## Work instructions
List every date that appears in the email thread about the chunk tree dump, together with its time, in order of appearance and in the form the thread gives.

## Provided text
On Wed, Feb 17, 2021 at 5:24 PM Qu Wenruo <[email protected]> wrote:
> On 2021/2/11 上午7:47, Qu Wenruo wrote:
> > On 2021/2/11 上午6:17, Erik Jensen wrote:
> >> On Tue, Feb 9, 2021 at 9:47 PM Qu Wenruo <[email protected]> wrote:
> > [...]
> >>>
> >>> Unfortunately I didn't get much useful info from the trace events.
> >>> As a lot of the values doesn't even make sense to me....
> >>>
> >>> But the chunk tree dump proves to be more useful.
> >>>
> >>> Firstly, the offending tree block doesn't even occur in chunk chunk
> >>> ranges.
> >>>
> >>> The offending tree block is 26207780683776, but the tree dump doesn't
> >>> have any range there.
> >>>
> >>> The highest chunk is at 5958289850368 + 4294967296, still one digit
> >>> lower than the expected value.
> >>>
> >>> I'm surprised we didn't even get any error for that, thus it may
> >>> indicate our chunk mapping is incorrect too.

## Information provided
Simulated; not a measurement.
{"material": "amorphous Mg₀.₈In₀.₂O₁.₁ on 4H-SiC", "family": "amorphous insulators on GaN and silicon carbide", "design": {"channel": "4H-SiC", "host": "Mg", "guest": "In", "share": 0.2, "nitrogen": 0}, "what": "one cell of amorphous Mg₀.₈In₀.₂O₁.₁", "formula": "In12Mg48O66", "method": "Quenched from the melt with the learned potential PET-MAD, which also gave the vibrations, and relaxed with its cell in r²SCAN (our DFT code). The gap with vibrations is from one snapshot, so its difference from the gap at rest is noisy. A gap is at Γ. It passes over one filled level for every 20 anions, and up to as many empty ones that are spread over fewer than ten atoms. The optical permittivity is from r²SCAN in VASP.", "check_against_measurements": {"summary": "Barriers for holes were compared with 18 photoemission values from three groups, mostly of simple oxides on GaN. A change of insulator within one group's values was 0.63 eV off, against 1.03 eV for predicting no change, but among the metal oxides alone it was hardly better than predicting no change. Barriers for electrons failed the same check (1.6 eV off, no better than no change), and oxynitrides, the interface's own dipole and the other properties are unchecked.", "properties": {"barrier for holes": {"bar": "missed, with an error in a change of 0.63 eV, where 0.5 was allowed and predicting no change gives 1.03", "least_change_taken_as_resolved": "0.65 eV"}}, "failed": {"barrier for electrons": "an error in a change of 1.63 eV, against a bar of 0.50 and 1.60 for predicting no change"}}, "known_limit": "Against 12 measured cases on GaN and SiC, ten of this method's conduction edges were within about 0.8 eV, as often high as low. MgO's was about 3 eV too low, and that of an oxide of Al and Ti 1.5 eV too high. So a change in the barrier for electrons between insulators was no better than predicting none.", "caveats": ["By our own rule, a cell is partly crystallised if its cations' strongest Bragg peak is over half a perfect crystal's. Glassy ones have 0.15 to 0.4 of it, and some lie between.", "The hybrid's gaps of these glasses can miss those of real films by about 2 eV either way. Silica's is 9.9 eV against a measured 8.9 (Afanas'ev and Stesmans, 2000), and MgO's barriers on GaN are 2.3 eV for holes and 0.1 for electrons, against a measured 1.2 and 2.8 (Supardan and colleagues, 2019)."], "quench_ps": 14.4, "partly_crystallised": false, "density_g_cm3": 3.916, "optical_permittivity_zz": 3.277, "gap_ev": {"r2scan": 2.479, "hse06": 3.449, "dielectric_dependent_pbe0": 4.681, "dielectric_dependent_pbe0_with_vibrations": 4.434}, "cations": {"In": {"anions_around": 4.917, "median_bond_angstrom": 2.143}, "Mg": {"anions_around": 4.729, "median_bond_angstrom": 2.025}}, "largest_force_left_ev_angstrom": 0.03, "structure_from_learned_potential": {"lattice_angstrom": [[11.501, 0.0, 0.0], [0.0, 11.501, 0.0], [0.0, 0.0, 11.501]], "sites_fractional": [["Mg", 0.389, 0.4389, 0.8102], ["O", 0.9597, 0.5048, 0.716], ["O", 0.851, 0.2914, 0.6027], ["O", 0.7934, 0.3452, 0.8403], ["O", 0.9796, 0.2212, 0.3914], ["Mg", 0.2694, 0.9726, 0.1811], ["Mg", 0.0369, 0.9657, 0.5575], ["Mg", 0.1961, 0.2784, 0.1378], ["O", 0.6889, 0.4811, 0.637], ["In", 0.897, 0.678, 0.3626], ["Mg", 0.712, 0.5231, 0.4654], ["O", 0.3101, 0.4025, 0.1059], ["O", 0.5316, 0.124, 0.3006], ["Mg", 0.8398, 0.8342, 0.6001], ["O", 0.0124, 0.1099, 0.6544], ["In", 0.8743, 0.3395, 0.013], ["Mg", 0.1693, 0.5831, 0.4856], ["O", 0.5049, 0.0248, 0.6043], ["Mg", 0.9396, 0.2655, 0.7517], ["In", 0.4606, 0.6615, 0.1337], ["In", 0.7399, 0.7967, 0.14], ["In", 0.0473, 0.0941, 0.2875], ["O", 0.2957, 0.8118, 0.8029], ["Mg", 0.4659, 0.3715, 0.0652], ["Mg", 0.7873, 0.9762, 0.3734], ["O", 0.7056, 0.8764, 0.6819], ["O", 0.0824, 0.5918, 0.1089], ["Mg", 0.606, 0.1303, 0.1447], ["Mg", 0.8243, 0.3121, 0.3507], ["O", 0.897, 0.7847, 0.0485], ["In", 0.2034, 0.1591, 0.6745], ["O", 0.2787, 0.7384, 0.4686], ["Mg", 0.3518, 0.1529, 0.3362], ["O", 0.4972, 0.1996, 0.0267], ["O", 0.3159, 0.6141, 0.2339], ["O", 0.5604, 0.6188, 0.4678], ["O", 0.7841, 0.7079, 0.4971], ["Mg", 0.6461, 0.7395, 0.3808], ["Mg", 0.3162, 0.7087, 0.6327], ["Mg", 0.1675, 0.6957, 0.2227], ["Mg", 0.2343, 0.6425, 0.8301], ["O", 0.5062, 0.7639, 0.2767], ["Mg", 0.5957, 0.0914, 0.4682], ["Mg", 0.4009, 0.941, 0.7267], ["Mg", 0.6572, 0.0078, 0.7747], ["O", 0.9742, 0.0469, 0.1251], ["O", 0.2133, 0.1312, 0.2263], ["O", 0.2261, 0.4758, 0.872], ["O", 0.1652, 0.6306, 0.6639], ["O", 0.3246, 0.5119, 0.4502], ["O", 0.1053, 0.4295, 0.5375], ["O", 0.1108, 0.2952, 0.7565], ["Mg", 0.2336, 0.5363, 0.0396], ["Mg", 0.3089, 0.4472, 0.2794], ["O", 0.5391, 0.9024, 0.8505], ["O", 0.5628, 0.506, 0.1227], ["O", 0.6322, 0.9139, 0.4164], ["O", 0.8752, 0.9761, 0.5132], ["Mg", 0.1253, 0.3017, 0.4351], ["O", 0.0683, 0.6333, 0.3462], ["Mg", 0.8847, 0.1471, 0.5216], ["O", 0.3709, 0.3223, 0.6911], ["Mg", 0.8383, 0.0715, 0.0085], ["Mg", 0.3592, 0.1108, 0.9535], ["Mg", 0.5665, 0.2842, 0.3623], ["O", 0.9948, 0.8456, 0.6814], ["Mg", 0.4585, 0.7363, 0.8361], ["Mg", 0.0764, 0.095, 0.9869], ["O", 0.2129, 0.9653, 0.6218], ["In", 0.6335, 0.2656, 0.9089], ["O", 0.8568, 0.3893, 0.1924], ["O", 0.0944, 0.9558, 0.3928], ["O", 0.8556, 0.7027, 0.8147], ["O", 0.738, 0.2033, 0.0519], ["O", 0.2145, 0.1878, 0.9889], ["O", 0.2553, 0.2026, 0.4966], ["O", 0.4038, 0.3179, 0.3339], ["Mg", 0.9909, 0.8769, 0.1565], ["O", 0.3603, 0.9545, 0.0381], ["Mg", 0.6861, 0.3056, 0.6389], ["Mg", 0.524, 0.9035, 0.0165], ["Mg", 0.5225, 0.9389, 0.286], ["Mg", 0.0077, 0.6727, 0.7291], ["O", 0.3601, 0.9753, 0.326], ["O", 0.5493, 0.2566, 0.5332], ["O", 0.0519, 0.3538, 0.0514], ["In", 0.7943, 0.528, 0.7903], ["Mg", 0.1469, 0.8762, 0.7572], ["O", 0.6343, 0.9587, 0.1388], ["In", 0.3765, 0.3541, 0.516], ["O", 0.53, 0.4167, 0.9079], ["O", 0.7419, 0.6525, 0.2579], ["In", 0.0178, 0.4662, 0.2248], ["O", 0.6209, 0.6434, 0.8167], ["O", 0.6751, 0.4026, 0.3471], ["O", 0.0733, 0.9563, 0.889], ["In", 0.5541, 0.6097, 0.6478], ["Mg", 0.9464, 0.832, 0.8919], ["O", 0.8793, 0.4884, 0.4126], ["Mg", 0.9465, 0.03, 0.7892], ["O", 0.5999, 0.7394, 0.0287], ["O", 0.8643, 0.8558, 0.275], ["Mg", 0.938, 0.434, 0.5603], ["O", 0.347, 0.0978, 0.7809], ["Mg", 0.2373, 0.8297, 0.982], ["Mg", 0.7077, 0.7936, 0.8302], ["Mg", 0.7125, 0.4908, 0.2082], ["Mg", 0.4703, 0.1765, 0.6781], ["Mg", 0.1543, 0.3267, 0.9143], ["Mg", 0.9579, 0.6313, 0.9941], ["O", 0.8078, 0.9598, 0.8778], ["Mg", 0.5811, 0.8791, 0.5748], ["O", 0.7494, 0.1506, 0.4014], ["O", 0.9414, 0.1669, 0.9025], ["Mg", 0.4063, 0.6544, 0.3873], ["In", 0.2597, 0.9139, 0.4552], ["O", 0.3948, 0.5921, 0.7406], ["O", 0.4681, 0.7824, 0.6459], ["O", 0.154, 0.3709, 0.2843], ["Mg", 0.1331, 0.4565, 0.704], ["O", 0.628, 0.1766, 0.7548], ["O", 0.1597, 0.8466, 0.1441], ["O", 0.3407, 0.6761, 0.9876], ["O", 0.0842, 0.7126, 0.8871], ["O", 0.8078, 0.5266, 0.9885], ["Mg", 0.6281, 0.5603, 0.9703]]}, "structure_after_r2scan": {"lattice_angstrom": [[11.291, 0.1, -0.226], [0.1, 11.636, 0.051], [-0.226, 0.051, 11.625]], "sites_fractional": [["Mg", 0.3886, 0.4416, 0.8039], ["O", 0.9544, 0.5132, 0.7168], ["O", 0.8526, 0.2873, 0.6118], ["O", 0.789, 0.3484, 0.8433], ["O", 0.9798, 0.2254, 0.3924], ["Mg", 0.2696, 0.9722, 0.1758], ["Mg", 0.0464, 0.9636, 0.5569], ["Mg", 0.2007, 0.2752, 0.1368], ["O", 0.6774, 0.4776, 0.6408], ["In", 0.8966, 0.6627, 0.3709], ["Mg", 0.698, 0.5113, 0.4707], ["O", 0.3072, 0.4011, 0.1025], ["O", 0.5316, 0.1179, 0.2973], ["Mg", 0.8406, 0.8446, 0.5989], ["O", 0.037, 0.1029, 0.6546], ["In", 0.8642, 0.3456, 0.0198], ["Mg", 0.173, 0.5758, 0.4858], ["O", 0.5161, 0.0235, 0.6114], ["Mg", 0.9327, 0.271, 0.7661], ["In", 0.4639, 0.6636, 0.1358], ["In", 0.7429, 0.7985, 0.1419], ["In", 0.0449, 0.1044, 0.2834], ["O", 0.2996, 0.8129, 0.8063], ["Mg", 0.465, 0.3724, 0.0604], ["Mg", 0.7907, 0.979, 0.3758], ["O", 0.7048, 0.8684, 0.6816], ["O", 0.0859, 0.5902, 0.1013], ["Mg", 0.6049, 0.1268, 0.1427], ["Mg", 0.8247, 0.3189, 0.3529], ["O", 0.9016, 0.7887, 0.0543], ["In", 0.2041, 0.1857, 0.6786], ["O", 0.2698, 0.7255, 0.4557], ["Mg", 0.3515, 0.148, 0.3359], ["O", 0.495, 0.2004, 0.022], ["O", 0.3204, 0.607, 0.2307], ["O", 0.5639, 0.6262, 0.4694], ["O", 0.795, 0.7194, 0.498], ["Mg", 0.6517, 0.7421, 0.382], ["Mg", 0.2961, 0.7349, 0.6287], ["Mg", 0.1676, 0.6888, 0.2223], ["Mg", 0.2409, 0.6466, 0.8286], ["O", 0.5058, 0.7656, 0.2769], ["Mg", 0.5999, 0.0864, 0.4721], ["Mg", 0.3971, 0.9384, 0.7183], ["Mg", 0.6524, 0.004, 0.765], ["O", 0.9758, 0.0487, 0.122], ["O", 0.2123, 0.1286, 0.222], ["O", 0.2283, 0.4804, 0.8703], ["O", 0.1587, 0.6358, 0.6621], ["O", 0.3297, 0.5046, 0.4464], ["O", 0.1071, 0.4274, 0.5431], ["O", 0.1018, 0.3077, 0.7636], ["Mg", 0.2403, 0.5427, 0.037], ["Mg", 0.314, 0.4419, 0.2761], ["O", 0.541, 0.9009, 0.8489], ["O", 0.5618, 0.5059, 0.1191], ["O", 0.6341, 0.9161, 0.4189], ["O", 0.8771, 0.9858, 0.5203], ["Mg", 0.126, 0.3072, 0.4341], ["O", 0.0661, 0.616, 0.3375], ["Mg", 0.8913, 0.1523, 0.5223], ["O", 0.3669, 0.3191, 0.6907], ["Mg", 0.8394, 0.0725, 0.9992], ["Mg", 0.3571, 0.1079, 0.9478], ["Mg", 0.5721, 0.2731, 0.3617], ["O", 0.9915, 0.8558, 0.6933], ["Mg", 0.4611, 0.7387, 0.836], ["Mg", 0.0785, 0.0973, 0.9853], ["O", 0.2244, 0.9175, 0.6091], ["In", 0.629, 0.2641, 0.9082], ["O", 0.8559, 0.3953, 0.1982], ["O", 0.0848, 0.9623, 0.3882], ["O", 0.8619, 0.7007, 0.8318], ["O", 0.7401, 0.2031, 0.0519], ["O", 0.2162, 0.1917, 0.9857], ["O", 0.2561, 0.2033, 0.4992], ["O", 0.4038, 0.3086, 0.3341], ["Mg", 0.9914, 0.8813, 0.1678], ["O", 0.3573, 0.9547, 0.0354], ["Mg", 0.6851, 0.3038, 0.647], ["Mg", 0.5218, 0.9009, 0.0128], ["Mg", 0.524, 0.9385, 0.2827], ["Mg", 0.0056, 0.6799, 0.7351], ["O", 0.3599, 0.9731, 0.325], ["O", 0.5505, 0.2515, 0.535], ["O", 0.0465, 0.3491, 0.051], ["In", 0.79, 0.5315, 0.7929], ["Mg", 0.1512, 0.8845, 0.76], ["O", 0.6304, 0.9573, 0.1372], ["In", 0.3806, 0.348, 0.5129], ["O", 0.5293, 0.4177, 0.9072], ["O", 0.7424, 0.6534, 0.2587], ["In", 0.0247, 0.4648, 0.21], ["O", 0.6239, 0.6449, 0.816], ["O", 0.6662, 0.4016, 0.3454], ["O", 0.0853, 0.9554, 0.8967], ["In", 0.5456, 0.6143, 0.6469], ["Mg", 0.9525, 0.8376, 0.8994], ["O", 0.8658, 0.4857, 0.4284], ["Mg", 0.9526, 0.0266, 0.7829], ["O", 0.5998, 0.7381, 0.0299], ["O", 0.8605, 0.8608, 0.2769], ["Mg", 0.9367, 0.4309, 0.57], ["O", 0.3422, 0.0938, 0.7733], ["Mg", 0.2277, 0.828, 0.9807], ["Mg", 0.7123, 0.7952, 0.8323], ["Mg", 0.7083, 0.4941, 0.2146], ["Mg", 0.4692, 0.1721, 0.6767], ["Mg", 0.1559, 0.3357, 0.9196], ["Mg", 0.9541, 0.6375, 0.9895], ["O", 0.8107, 0.9579, 0.874], ["Mg", 0.578, 0.8743, 0.5714], ["O", 0.7476, 0.1565, 0.4019], ["O", 0.9402, 0.1588, 0.8936], ["Mg", 0.4061, 0.6491, 0.3854], ["In", 0.2524, 0.8986, 0.4348], ["O", 0.3921, 0.596, 0.7398], ["O", 0.4608, 0.7847, 0.6392], ["O", 0.1573, 0.365, 0.2823], ["Mg", 0.1298, 0.4659, 0.7085], ["O", 0.6285, 0.1756, 0.7582], ["O", 0.1623, 0.8426, 0.1517], ["O", 0.3438, 0.6763, 0.9887], ["O", 0.093, 0.7177, 0.8911], ["O", 0.807, 0.527, 0.9893], ["Mg", 0.6266, 0.5619, 0.9709]]}, "run_times": ["r²SCAN and HSE06 on the channel's crystal in our DFT code (8 atoms): 8 s on 16 vCPUs (Intel Xeon).", "melt, quench and vibrations of the glass with PET-MAD, 6 runs (126 atoms): 3,354 to 9,515 s each on 4 vCPUs (AMD EPYC).", "r²SCAN relaxation of the glass in our DFT code, 6 runs (126 atoms): 124 to 607 s each on 16 vCPUs (AMD EPYC, Intel Xeon).", "levels of the glass in our DFT code, once with HSE06 and twice with dielectric-dependent PBE0, 6 runs (126 atoms): 313 to 663 s each on 16 vCPUs (AMD EPYC, Intel Xeon).", "melt and quench of the insulator on the channel with PET-MAD, 10 runs (306 atoms): 791 to 1,915 s each on 16 vCPUs (AMD EPYC, Intel Xeon).", "r²SCAN relaxation of the stack in our DFT code, 10 runs (402 atoms): 242 to 2,061 s each on 16 vCPUs (AMD EPYC, Intel Xeon)."]}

## Answer box
- Wed, Feb 17, 2021 at 5:24 PM
- 2021/2/11 上午7:47
- 2021/2/11 上午6:17
- Tue, Feb 9, 2021 at 9:47 PM